Although born in a Black upper middle-class family, Horne spent her life cutting through the red tape of racism. Although she has 22 film credits to her name, her outspoken criticism of the unequal treatment of Black soldiers during World War II and her left-leaning political views and associations got her blacklisted from Hollywood for much of the 1950s.
Despite her absence away from the big screen, Horne went on become one of the most revered night club performers in the post-war period. During the movement for civil rights, Horne was an active participator in marches and protests, including the 1963 March on Washington where she spoke and performed.
Horne spent the last years of her life focused on her musical career. She released her last studio album, “Being Myself”, in 1998 on Blue Note records. She was 81 at that time. She received a Tony Award in 1981 for her one-woman Broadway show, “Lena Horne: The Lady and Her Music”.
She is being mourned in both the entertainment and social justice worlds.
“Ms. Horne was a pivotal figure in the entertainment world. She was a consummate entertainer whose dignified stage presence destroyed many of the stereotypes in which other Black entertainers of her era were cast. She was a cross-over success before the term was widely used. Although many have failed to fully acknowledge her civil rights efforts, Horne used the power of her celebrity to change the shape of racial discrimination in the United States,” said Dr. E. Faye Williams, national chair of the National Congress of Black Women in a statement. “Her life was genuinely iconic. The beauty and enjoyment that she brought to the masses with her entertainment will last far longer than many of the entertainers who followed her. She was a unique personality who will truly be missed.”

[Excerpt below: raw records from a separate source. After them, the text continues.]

O 0.884 9.368 15.776
O 8.58 9.667 15.75
O 10.108 1.517 17.101
O 3.67 2.643 17.126
O 6.26 4.804 17.096
O 6.848 7.17 17.203
O 10.268 7.166 17.24
O 6.405 2.16 17.31
O 3.266 7.795 17.48
Hf 8.598 8.492 17.589
Hf 5.23 8.727 17.569
Hf 1.365 8.697 17.671
Al 5.265 3.442 17.771
O 7.083 9.64 18.242
O 1.905 10.474 18.304
O 1.552 5.203 18.382
O 10.041 9.56 18.42
O 4.658 10.427 18.39
Hf 6.703 1.049 18.804
Hf 3.256 1.372 18.81
O 8.561 4.944 18.801
Hf 6.763 5.886 18.83
Hf 10.405 1.022 18.888
O 4.703 4.878 18.867
Hf 10.235 5.961 18.93
Hf 3.202 6.213 18.901
O 8.497 7.415 19.334
O 5.144 7.457 19.281
O 8.533 1.779 19.373
O 1.498 2.249 19.4
O 5.037 2.329 19.397
O 1.452 7.544 19.402
O 3.261 1.014 21.014
O 6.758 1.016 21.012
O 10.256 1.014 21.009
O 3.26 6.264 21.012
O 6.754 6.265 21.014
O 10.259 6.263 21.009
O 3.262 3.541 21.205
O 6.755 3.542 21.206
O 10.26 3.539 21.204
O 3.261 8.791 21.205
O 6.757 8.793 21.204
O 10.259 8.791 21.204
Hf 1.511 2.425 21.492
Hf 5.008 2.424 21.496
Hf 8.508 2.426 21.494
Hf 1.509 7.677 21.491
Hf 5.009 7.674 21.495
Hf 8.508 7.677 21.493
Hf 3.261 5.011 22.596
Hf 6.758 5.01 22.598
Hf 10.26 5.011 22.593
Hf 3.261 10.26 22.596
Hf 6.76 10.262 22.596
Hf 10.26 10.264 22.594
O 1.505 1.057 22.966
O 5.013 1.055 22.972
O 8.511 1.055 22.969
O 1.512 3.863 23.019
O 5.007 3.861 23.027
O 8.508 3.861 23.02
O 1.506 6.305 22.962
O 5.009 6.304 22.97
O 8.511 6.302 22.963
O 1.511 9.115 23.017
O 5.01 9.112 23.023
O 8.508 9.113 23.02

A slab (Al4Hf24Li4O104Si24), relaxed in r2SCAN:
160
Lattice="10.5 0 0 0 10.5 0 0 0 28" pbc="T T F"
O 2.502 4.258 5.095
O 5.231 5.897 5.318
O 10.445 3.09 5.514
Si 3.899 4.96 5.745
O 7.493 2.953 5.939
O 7.966 6.501 5.974
Si 1.437 3.488 6.109
O 4.702 3.563 6.073
Si 9.06 3.06 6.454
Si 6.396 6.218 6.462
O 0.376 6.528 6.487
O 3.147 6.063 6.718
O 2.119 2.193 6.773
Si 6.14 3.351 6.822
Si 9.309 6.097 6.857
O 9.16 4.525 7.099
O 5.918 7.503 7.317
O 6.425 4.864 7.399
Si 1.668 5.991 7.408
O 9.197 1.808 7.488
O 1.319 4.409 7.468
O 5.834 2.175 7.891
O 3.481 0.656 8.137
O 5.696 10.062 8.056
Si 2.323 1.757 8.325
O 9.209 6.753 8.305
Si 6.169 8.598 8.477
Si 5.029 0.92 8.556
O 7.749 8.847 8.668
O 0.892 1.212 8.847
O 1.892 6.64 8.887
Si 9.854 1.72 8.97
Si 8.803 7.831 9.428
O 2.89 2.776 9.499
O 5.516 8.201 9.88
O 9.047 0.76 10
O 9.582 3.024 9.952
O 10.295 8.19 10.027
O 4.919 1.073 10.144
Si 1.032 7.085 10.324
Li 1.827 4.513 10.566
O 7.875 7.168 10.619
Si 3.967 2.268 10.665
O 0.442 5.717 10.843
O 5.578 5.859 10.847
Li 9.419 4.779 10.889
O 5.006 3.428 10.953
Si 6.265 7.297 10.999
Si 8.887 1.983 11.18
O 2.036 7.799 11.468
O 7.311 1.786 11.59
Si 4.665 4.834 11.671
O 3.104 4.975 11.821
O 3.096 1.745 11.919
O 9.091 3.496 12.289
O 9.929 1.28 12.362
O 6.027 7.891 12.448
O 5.206 0.603 12.894
Si 6.784 1.017 12.907
Si 2.41 8.256 12.996
O 2.787 9.853 12.963
O 7.657 10.148 13.031
Si 3.609 0.731 13.085
O 5.33 4.697 13.15
Li 9.518 10.109 13.238
Si 10.052 2.665 13.253
Li 2.458 4.413 13.476
O 1.062 3.103 13.575
Al 6.904 8.729 13.653
O 3.525 7.557 13.943
O 1.042 8.06 13.898
O 7.01 1.906 14.223
O 7.927 7.548 14.349
O 3.254 1.437 14.526
Si 6.036 4.886 14.524
O 7.69 4.952 14.494
O 9.657 2.279 14.823
O 5.865 9.137 15.008
O 9.69 9.398 15.073
Si 8.322 6.295 15.186
Al 4.722 7.767 15.185
Si 0.081 8.047 15.177
O 9.963 6.474 15.296
Hf 1.361 2.169 15.415
O 2.894 3.806 15.407
O 5.574 6.198 15.39
O 5.647 3.66 15.528
Al 8.035 2.161 15.554
Al 4.218 2.438 15.816
O 4.906 0.955 16.621
O 0.592 0.72 16.658
O 7.892 0.76 16.681
O 7.995 5.971 16.814
O 0.562 8.299 16.754
O 8.018 3.332 16.946
O 0.613 3.389 16.916
O 4.528 8.403 16.875
O 2.655 2.027 17.049
Hf 6.088 9.885 17.017
O 7.845 8.74 17.111
Hf 9.571 9.964 17.128
Hf 2.603 4.304 17.349
Hf 5.987 4.66 17.487
O 4.507 3.311 17.576
Hf 9.688 4.707 17.587
O 1.136 5.697 17.702
O 4.025 5.721 17.655
Hf 4.186 1.593 18.634
Hf 1.036 1.75 18.566
Hf 7.844 1.986 18.633
Hf 0.778 7.434 18.613
Hf 4.443 7.425 18.613
Hf 7.857 7.41 18.599
O 9.597 0.894 18.7
O 6.228 6.233 18.719
O 6.155 0.835 18.76
O 9.507 6.227 18.878
O 2.598 8.171 19.043
O 6.06 8.733 18.994
O 9.679 8.756 18.973
O 2.546 0.587 19.106
O 2.431 3.344 19.134
O 9.559 3.464 19.087
O 6.481 3.559 19.075
O 0.863 2.244 20.727
O 4.361 2.244 20.727
O 7.863 2.246 20.726
O 0.864 7.494 20.729
O 4.362 7.494 20.73
O 7.866 7.495 20.729
O 0.869 4.771 20.923
O 4.368 4.77 20.923
O 7.868 4.772 20.921
O 0.867 10.02 20.922
O 4.367 10.02 20.923
O 7.867 10.021 20.92
Hf 2.617 3.655 21.213
Hf 6.118 3.657 21.21
Hf 9.618 3.658 21.21
Hf 2.616 8.906 21.214
Hf 6.117 8.908 21.212
Hf 9.617 8.907 21.213
Hf 0.868 0.993 22.311
Hf 4.368 0.993 22.311
Hf 7.868 0.993 22.309
Hf 0.869 6.242 22.313
Hf 4.369 6.24 22.313
Hf 7.869 6.242 22.312
O 2.614 2.285 22.686
O 6.115 2.287 22.682
O 9.615 2.287 22.682
O 2.62 5.094 22.738
O 6.12 5.095 22.736
O 9.619 5.095 22.736
O 2.614 7.535 22.688
O 6.115 7.536 22.684
O 9.617 7.537 22.686
O 2.618 10.344 22.737
O 6.119 10.345 22.736
O 9.617 10.345 22.736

Quincy Jones, a longtime friend and collaborator, was among those mourning her death Monday. He called her a “pioneering groundbreaker.”
“Our friendship dated back more than 50 years and continued up until the last moment, her inner and outer beauty immediately bonding us forever,” said Jones, who noted that they worked together on the film “The Wiz” and a Grammy-winning live album.
“Lena Horne was a pioneering groundbreaker, making inroads into a world that had never before been explored by African-American women, and she did it on her own terms,” he added. “Our nation and the world has lost one of the great artistic icons of the 20th century. There will never be another like Lena Horne and I will miss her deeply.”
Lena Horne epitomized hot and she epitomized cool, said David Hinckley, Daily News
As an actress, she might be the most elegant vision that much of America never saw. For many years Hollywood didn’t think the country was ready for a Black leading lady, even one whose elegance and beauty could take an audience’s breath away.
Her tall-and-tan glamour and flashing brown eyes, not to mention a smile that could melt the polar icecap, turned her into the kind of screen goddess who would, in the phrase of the day, make a bulldog jump the fence.
President Barack Obama is mourning the passing of singer-actress Horne.
In a statement Monday, Obama called Horne a most cherished entertainer who warmed hearts with her beautiful voice and dramatic on-screen performances. The president also hailed her efforts to promote justice and equality.